→ **Task brief**
From the text on the online endpoint deployments resource, list the name of every property in the table under the heading "Sku".

→ **Excerpt to read**
• • •

ContainerResourceRequirements

Name	Description	Value
containerResourceLimits	Container resource limit info:	ContainerResourceSettings
containerResourceRequests	Container resource request info:	ContainerResourceSettings

ContainerResourceSettings

Name	Description	Value
cpu	Number of vCPUs request/limit for container. More info: https://kubernetes.io/docs/concepts/configuration/manage-compute-resources-container/	string
gpu	Number of Nvidia GPU cards request/limit for container. More info: https://kubernetes.io/docs/concepts/configuration/manage-compute-resources-container/	string
memory	Memory size request/limit for container. More info: https://kubernetes.io/docs/concepts/configuration/manage-compute-resources-container/	string

ManagedOnlineDeployment

Name	Description	Value
endpointComputeType	[Required] The compute type of the endpoint.	'Managed' (required)

Sku

Name	Description	Value
capacity	If the SKU supports scale out/in then the capacity integer should be included. If scale out/in is not possible for the resource this may be omitted.	int
family	If the service has different generations of hardware, for the same SKU, then that can be captured here.	string
name	The name of the SKU. Ex - P3. It is typically a letter+number code	string (required)
size	The SKU size. When the name field is the combination of tier and some other value, this would be the standalone code.	string
tier	This field is required to be implemented by the Resource Provider if the service has more than one tier, but is not required on a PUT.	'Basic' 'Free' 'Premium' 'Standard'

ARM template resource definition

The workspaces/onlineEndpoints/deployments resource type can be deployed with operations that target:

Resource groups - See resource group deployment commands

For a list of changed properties in each API version, see change log.

Resource format

To create a Microsoft.MachineLearningServices/workspaces/onlineEndpoints/deployments resource, add the following JSON to your template.

{
  "type": "Microsoft.MachineLearningServices/workspaces/onlineEndpoints/deployments",
  "apiVersion": "2023-10-01",
  "name": "string",
  "location": "string",
  "tags": {
    "tagName1": "tagValue1",
    "tagName2": "tagValue2"
  },
  "sku": {
    "capacity": "int",
    "family": "string",
    "name": "string",
    "size": "string",
    "tier": "string"
  },
  "kind": "string",
  "identity": {
    "type": "string",
    "userAssignedIdentities": {
      "{customized property}": {}
    }
  },
  "properties": {
    "appInsightsEnabled": "bool",
    "codeConfiguration": {
      "codeId": "string",
      "scoringScript": "string"
    },
    "description": "string",
    "egressPublicNetworkAccess": "string",
    "environmentId": "string",
    "environmentVariables": {
      "{customized property}": "string"
    },
    "instanceType": "string",
    "livenessProbe": {
      "failureThreshold": "int",
      "initialDelay": "string",
      "period": "string",
      "successThreshold": "int",
      "timeout": "string"

• • •

→ **Exercise data**
Relaxed structures from a DFT study of an O vacancy near the interface of amorphous Al2O3 on amorphous InGaZnO4

They can include metastable forms and reference structures, such as a clean host or a free molecule. Learned potentials proposed many of the starting structures, and made any amorphous part.

A periodic cell (Al104Ga40In40O315Zn40), relaxed in HSE06:
539
Lattice="11 11 0 -11 11 0 0 0 25.6374" pbc="T T T"
O -3.407 9.442 0.208
O 7.597 9.48 0.17
O 0.278 9.891 0.208
O 0.278 20.895 0.188
Ga -2.663 3.756 0.298
Ga -2.709 14.727 0.3
In 2.596 3.938 0.491
In 2.587 14.936 0.462
O 5.725 7.213 0.6
Zn -4.036 11.225 0.564
Zn 6.93 11.233 0.637
Zn -7.432 11.524 0.638
O -5.303 7.184 0.651
Zn 3.551 11.548 0.652
In 3.604 7.518 1.033
In -1.571 9.028 1.012
Ga -5.271 16.343 1.021
In -1.587 20.072 1.011
O -1.982 5.311 1.11
In -7.434 7.475 1.051
O 1.408 7.696 1.102
O -5.061 14.207 1.141
O -2.015 16.291 1.069
Ga 5.692 16.287 1.062
In -0.049 17.124 1.137
O 1.394 18.702 1.101
O 3.882 5.394 1.206
In 0.004 6.098 1.207
O 5.814 14.21 1.156
O 3.837 16.371 1.274
O -1.899 2.662 1.587
Zn 0.009 2.856 1.634
O -7.652 9.818 1.594
O 3.348 9.815 1.552
O -7.829 13.178 1.641
O 3.031 13.206 1.618
O -1.927 13.644 1.612
Zn -0.011 13.876 1.575
O 0.428 0.924 1.694
O 0.402 11.95 1.693
Zn -9.541 9.643 1.786
Zn 1.48 9.622 1.799
O 1.006 4.408 2.169
O 0.899 15.461 2.171
O -5.069 11.26 2.296
O 5.811 11.274 2.292
O 8.818 10.538 2.448
O -1.362 7.53 2.516
O -2.144 10.509 2.467
Ga -5.14 13.07 2.5
Ga 5.793 13.091 2.549
O -1.329 18.528 2.478
O -4.59 16.578 2.808
O -4.631 5.528 2.853
Zn -2.556 16.808 2.918
Zn -2.54 5.8 2.963
O 4.322 7.728 3.02
O -6.748 7.645 3.072
Ga -0.587 11.264 3.05
Ga 10.377 11.278 3.051
In 4.293 9.881 3.432
Ga -8.071 13.023 3.428
Ga 2.808 13.008 3.415
Zn -2.167 2.836 3.494
O 0.43 9.698 3.473
In -6.742 9.784 3.457
Zn -2.043 13.859 3.516
O 0.455 20.733 3.477
O 1.024 6.658 3.647
O 1.06 17.703 3.679
O -3.744 12.99 3.836
O 7.137 13.046 3.802
O -6.284 13.678 3.847
Ga -0.236 7.945 3.922
O 4.564 13.64 3.852
Zn 4.949 15.631 3.936
Zn -6.03 15.715 3.888
Ga -0.241 18.983 3.907
Ga 1.488 4.811 3.973
In -3.615 10.789 3.993
Ga 1.326 15.861 3.954
In 7.385 10.906 4.119
O 2.894 11.331 4.094
Zn 2.871 7.106 4.17
O 1.672 2.923 4.348
O -1.668 4.527 4.273
O 3.255 5.234 4.347
In -5.027 7.244 4.288
In 6.002 7.318 4.285
O -4.966 9.306 4.348
O -7.908 11.368 4.259
O -1.689 15.561 4.264
Zn 2.847 18.107 4.295
O -0.882 1.492 4.374
O 6.043 9.368 4.371
O 1.604 13.993 4.355
O -0.869 12.399 4.463
O 3.184 16.165 4.551
O -3.15 6.809 4.991
Zn 1.632 10.159 5.023
O -3.093 17.954 4.979
O -8.05 8.848 5.131
O 2.963 8.792 5.081
Zn -9.413 10.229 5.084
Ga -4.918 13.53 5.241
O -4.735 15.297 5.431
O 8.747 10.186 5.52
Ga 5.65 13.377 5.484
O 6.089 15.175 5.509
O -2.481 10.133 5.623
Zn -0.384 3.473 5.705
O -0.414 8.12 5.712
Zn 0.119 13.98 5.695
O -0.41 19.079 5.688
O 0.974 4.882 5.856
O 6.393 11.786 5.866
O -4.994 11.864 5.88
O 0.842 15.927 5.886
In -2.903 4.858 5.96
In -2.709 16.109 5.968
O -6.013 6.835 6.131
O 5.075 6.83 6.139
Zn -7.119 11.875 6.182
In 2.466 3.131 6.414
In 9.806 11.778 6.39
In 2.769 15.05 6.371
O -2.07 2.821 6.514
In -2.367 8.123 6.523
In -1.194 11.516 6.455
In -2.336 19.328 6.519
O 4.093 13.344 6.586
Zn 0.326 6.51 6.666
O -10.382 10.683 6.651
O 0.802 10.711 6.707
Zn 0.268 17.57 6.724
In 3.84 8.275 6.897
In -7.214 8.26 6.965
O -1.31 13.581 6.984
Zn 2.735 11.948 7.11
O 0.585 2.533 7.213
O 1.463 13.539 7.195
O -1.57 6.236 7.312
O -6.664 10.32 7.26
O 4.082 10.382 7.264
Zn -5.504 16.271 7.32
O -1.619 17.363 7.388
Zn -5.451 5.492 7.474
O 1.718 7.709 7.606
In -4.487 10.728 7.598
O 1.678 18.743 7.623
In 6.412 10.849 7.653
O -6.978 15 7.659
O -3.891 8.721 7.809
O 7.092 8.86 7.806
O -3.583 15.434 7.753
O -3.731 4.59 7.879
Ga 0.822 9.315 7.94
Ga 0.767 20.386 7.91
O 3.928 15.517 8.016
O -2.539 11.437 8.112
O 8.516 11.557 8.094
In 7.993 13.651 8.426
In -2.91 13.571 8.496
O -4.886 12.826 8.633
O 6.048 12.897 8.633
Ga 4.386 13.749 8.558
O -0.852 9.079 8.701
O -0.905 20.104 8.692
Ga -6.556 13.612 8.759
In 0.254 14.027 8.838
Zn -2.444 5.571 8.976
O 4.188 8.332 9.005
O -6.859 8.384 9.045
Zn -2.465 16.517 8.992
In 0.241 3.084 9.149
Ga 3.887 10.235 9.143
Ga -7.085 10.286 9.124
O 3.326 12.185 9.12
O 5.804 6.076 9.205
O -9.039 9.825 9.307
O -7.531 12.127 9.346
O -5.194 6.199 9.358
O 1.981 9.777 9.364
O -1.654 3.792 9.595
Zn 2.274 7.618 9.578
In 6.274 8.111 9.58
O -0.012 12.096 9.555
O -1.569 14.793 9.613
Zn 2.212 18.708 9.625
In -4.729 8.179 9.674
O -5.205 10.327 9.724
O 5.697 10.388 9.732
O -0.032 1.172 9.886
In 9.365 10.934 9.926
In -1.592 10.894 9.954
O 1.676 14.917 10.02
O 1.825 3.936 10.063
O -2.661 7.058 10.244
Ga -1 7.903 10.187
Zn -9.28 11.511 10.211
Zn 1.688 11.514 10.175
O -2.726 18.055 10.216
Ga -1.062 18.93 10.162
O 0.515 6.934 10.408
O -6.435 14.492 10.438
O 4.507 14.46 10.376
Ga 4.642 16.32 10.441
O 0.449 17.965 10.414
Ga 4.744 5.332 10.475
Zn 6.121 12.222 10.541
Zn -4.784 12.099 10.554
O -2.866 12.462 10.576
O 8.054 12.454 10.603
O 3.237 6.465 10.807
O 3.161 17.48 10.805
Ga 2.864 14.033 11.196
Ga 2.944 3.016 11.299
O -1.24 9.376 11.341
O -1.301 20.393 11.326
In 1.294 5.393 11.637
In 1.221 16.377 11.593
In -1.877 2.791 11.749
O 2.178 12.437 11.749
In -1.821 13.829 11.733
O -8.79 12.442 11.816
O -7.658 9.39 11.904
O 3.361 9.389 11.902
Zn -3.473 6.261 11.973
Ga -6.804 7.548 12.024
Ga 4.228 7.582 12.019
O -5.145 8.516 11.99
O 5.882 8.536 11.964
Zn -3.423 17.288 12.003
O -0.093 3.744 12.106
O -5.589 5.958 12.081
O 5.483 5.988 12.079
O -5.703 12.213 12.228
O 5.249 12.236 12.242
O -0.072 14.734 12.181
O -2.889 4.51 12.416
Zn 4.978 10.359 12.446
O -2.872 15.518 12.405
Zn -6.061 10.351 12.486
O 2.852 15.289 12.503
O 2.891 4.302 12.57
O -0.845 12.144 12.839
O -0.862 1.184 12.897
Ga 0.963 1.304 13.145
Ga -1.217 8.92 13.133
Ga 0.976 12.3 13.123
Ga -1.219 19.945 13.114
O -2.723 7.754 13.217
O -2.712 18.759 13.228
Ga -8.746 9.129 13.385
Ga 2.265 9.122 13.379
O 0.529 19.277 13.45
Zn 4.387 4.95 13.503
O 3.271 7.351 13.543
O 0.541 8.261 13.453
Zn 4.336 15.911 13.482
O 3.24 18.365 13.555
O 0.593 5.591 13.664
Ga -5.039 13.04 13.696
Ga 5.93 13.049 13.706
O 0.622 16.602 13.67
Ga -4.33 8.442 13.776
Ga 6.679 8.455 13.771
O -3.189 13.197 13.8
O 7.782 13.201 13.818
Al -0.032 3.988 13.868
Al 0.012 15.001 13.932
O -9.496 10.769 13.981
O 1.523 10.767 13.966
O -5.109 14.839 14.016
O 5.865 14.848 14.038
Al -3.254 4.07 14.084
O -4.763 10.196 14.096
O 6.243 10.204 14.092
Al -3.234 15.07 14.075
O 1.024 2.674 14.346
O 1.033 13.637 14.352
O -1.51 9.926 14.616
O 9.479 9.933 14.608
Al 0.644 6.96 14.68
Al 0.655 17.974 14.674
O -1.525 3.879 14.841
In -1.691 12.052 14.813
In 9.288 12.06 14.839
O -1.52 14.877 14.846
O -3.537 5.586 15.056
O -7.897 9.245 15.139
O 3.103 9.234 15.133
O -3.529 16.586 15.052
O -5.26 7.618 15.239
O 5.752 7.625 15.235
O 4.152 5.715 15.391
Al -7.357 7.52 15.357
Al 3.651 7.517 15.356
O -5.675 12.462 15.377
O 5.314 12.46 15.39
O 4.133 16.712 15.38
O -0.802 7.229 15.626
O -0.795 18.229 15.62
Al -9.052 10.449 15.716
Al 1.953 10.445 15.706
Al -4.817 10.941 15.693
Al 6.181 10.943 15.692
O 1.982 6.761 15.76
O 1.975 17.775 15.78
O 3.081 3.421 15.868
Al -5.167 5.695 15.853
O 3.08 14.419 15.869
Al -5.15 16.707 15.864
Al 1.393 2.559 16.116
Al 2.488 5.064 16.149
Al -2.368 6.489 16.079
Al -1.166 8.967 16.082
Al 1.403 13.547 16.119
Al 2.48 16.065 16.141
Al -2.356 17.489 16.075
Al -1.165 19.967 16.06
O -3.173 11.305 16.233
O 7.821 11.303 16.246
O -8.763 12.031 16.321
O 2.246 12.021 16.324
O -0.465 1.895 16.417
O 0.71 4.283 16.415
O -2.809 8.247 16.382
O 8.201 8.246 16.383
O 0.466 9.663 16.399
O -0.466 12.885 16.417
Al -6.395 13.767 16.427
Al 4.6 13.766 16.438
O 0.703 15.275 16.362
O 0.457 20.668 16.404
Al -1.147 3.59 16.68
Al -1.148 14.583 16.676
O -5.469 9.762 16.812
O 5.533 9.762 16.81
O -5.237 15.103 16.788
O 5.753 15.103 16.796
Al -4.49 8.225 16.944
Al 6.523 8.235 16.943
O -2.08 5.136 17.209
O -2.913 13.793 17.225
O 8.079 13.796 17.225
O -2.077 16.135 17.208
O -7.034 7.685 17.306
O 3.965 7.685 17.305
O -4.343 6.399 17.374
O -4.339 17.408 17.376
Al -3.707 4.301 17.633
Al -3.701 15.295 17.631
O -8.284 10.178 17.69
O 2.723 10.172 17.694
Al -3.088 12.148 17.782
Al 7.907 12.154 17.793
O 2.602 5.237 17.909
Al -6.815 9.331 17.855
Al 4.193 9.328 17.858
O -6.697 12.929 17.934
O 4.298 12.932 17.947
O 2.59 16.232 17.902
O 1.532 2.55 18.122
Al 0.981 9.579 18.109
O 1.533 13.551 18.111
Al 0.971 20.582 18.115
Al -8.367 12.066 18.161
Al 2.635 12.059 18.166
Al 2.757 6.899 18.366
Al 2.749 17.897 18.355
O -0.718 3.489 18.532
Al 1.122 4.333 18.498
O -0.708 14.491 18.524
Al 1.127 15.328 18.517
O 1.382 7.949 18.582
O -0.814 9.081 18.566
O 1.383 18.953 18.585
O -0.81 20.085 18.588
Al -0.104 1.803 18.725
O -4.264 8.496 18.723
O 6.745 8.504 18.723
O -4.504 11.537 18.651
O 6.491 11.54 18.658
Al -0.105 12.797 18.711
O 0.093 5.756 18.847
O -1.664 11.807 18.756
O 9.337 11.813 18.761
O 0.098 16.756 18.848
O -10.139 11.197 18.87
O 0.861 11.195 18.86
Al -3.793 17.789 19.15
Al -1.543 5.041 19.222
Al -3.797 6.783 19.151
Al -1.542 16.044 19.213
O -3.539 4.734 19.338
O -2.065 6.827 19.349
Al -0.31 7.427 19.277
O -3.537 15.732 19.333
O -2.062 17.827 19.345
Al -0.309 18.43 19.279
Al -5.877 12.505 19.473
Al 5.119 12.502 19.486
O -6.447 9.354 19.633
O 4.558 9.352 19.634
Al -1.511 10.296 19.656
Al 9.492 10.305 19.666
Al -4.615 9.969 19.793
Al 6.387 9.972 19.8
O -7.649 11.878 19.889
O 3.346 11.869 19.897
O 3.478 6.767 19.972
O 3.475 17.763 19.961
O 1.838 4.281 20.309
O 1.845 15.273 20.306
O -5.042 6.388 20.36
O 5.959 6.388 20.351
O -5.01 13.799 20.446
O 0.442 1.901 20.502
O -3.001 10.17 20.503
O 8.001 10.186 20.509
O 0.441 12.9 20.489
O 5.991 13.8 20.457
Al -6.143 7.767 20.744
Al 4.864 7.768 20.749
Al -10.027 11.186 20.748
Al 0.97 11.184 20.739
O 2.056 9.744 20.842
Al -4.845 15.62 20.775
Al 6.158 15.621 20.787
O -1.217 4.7 20.946
O -8.931 9.749 20.853
Al -7.244 10.461 20.946
O -5.42 11.352 20.881
O 5.58 11.351 20.89
O -1.219 15.704 20.937
Al 2.946 5.469 21.031
O 0.117 7.453 20.998
Al 3.749 10.444 20.955
Al 2.947 16.468 21.027
O 0.118 18.453 21
O -0.562 10.358 21.093
O -0.558 21.364 21.103
Al 1.31 3.037 21.447
Al 1.311 14.028 21.442
O -4.793 8.787 21.456
O 6.22 8.785 21.451
O 4.371 4.561 21.617
O 4.373 15.567 21.619
Al 0.08 5.766 21.806
Al 1.669 8.159 21.761
Al -4.391 12.661 21.801
Al 6.612 12.664 21.811
Al 0.08 16.764 21.799
Al 1.673 19.157 21.764
O -7.37 8.26 22.008
O 3.632 8.294 21.995
Al -3.396 9.613 22.127
Al 7.604 9.625 22.132
O 1.849 17.279 22.148
O 1.852 6.29 22.151
O -2.728 13.341 22.224
O 8.271 13.351 22.247
O -3.81 4.85 22.305
O -3.808 15.85 22.285
Al -2.119 4.205 22.391
Al -2.124 15.201 22.376
O 1.003 11.431 22.547
O -8.31 13.453 22.476
O 2.688 13.456 22.476
O 0.471 3.997 22.638
O -9.991 11.43 22.559
O 0.463 14.989 22.623
O -7.127 10.939 22.748
O 3.866 10.945 22.749
Al -0.389 10.213 22.873
Al -6.855 14.358 22.897
Al 4.147 14.358 22.892
Al -0.387 21.224 22.882
O -1.94 9.058 22.988
O 9.066 9.072 22.987
O -3.996 11.099 22.996
O 7.008 11.113 23.002
O -1.207 5.925 23.077
O -5.382 13.394 23.108
O 5.613 13.389 23.115
O -1.198 16.924 23.078
O 0.762 8.825 23.264
Al -8.524 11.859 23.296
Al 2.468 11.86 23.292
O 0.763 19.824 23.261
O -5.953 6.449 23.611
O 5.045 6.467 23.555
Al -6.841 7.911 23.627
Al 4.159 7.931 23.613
Al -4.41 5.75 23.712
Al -5.638 10.825 23.704
Al 5.357 10.852 23.708
Al -4.414 16.768 23.678
Al -1.701 18.452 23.736
Al -1.707 7.444 23.754
Al -2.274 12.726 23.833
Al 8.706 12.723 23.86
O -1.667 3.54 24.197
O -3.405 7.148 24.194
O -5.625 9.127 24.239
O 5.375 9.145 24.215
O -1.008 11.514 24.167
O 9.996 11.531 24.177
O -1.683 14.537 24.177
O -3.403 18.163 24.156
Al 0.121 3.932 24.327
Al 0.099 14.932 24.306
O 2.843 8.049 24.744
O -6.935 14.444 24.669
O 4.067 14.475 24.657
O 2.843 19.045 24.758
O 2.149 11.544 24.95
Al 1.051 8.362 24.994
O -8.836 11.532 24.955
Al -5.27 13.642 24.986
Al 5.72 13.64 25.008
Al 1.049 19.374 24.99
O -4.285 4.611 25.11
Al 6.578 8.236 25.144
O -3.475 12.949 25.139
O -4.304 15.618 25.067
O 1.011 5.132 25.226
O -0.717 7.632 25.217
Al -4.441 8.2 25.184
O -5.779 11.801 25.199
O 5.198 11.815 25.202
O 7.506 12.961 25.166
O 1.006 16.118 25.211
O -0.726 18.642 25.21
O 0.604 2.565 25.324
O 0.559 13.558 25.302
Al 0.449 0.737 25.468
Al 0.44 11.725 25.465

• • •

→ **Written response**
capacity, family, name, size, tier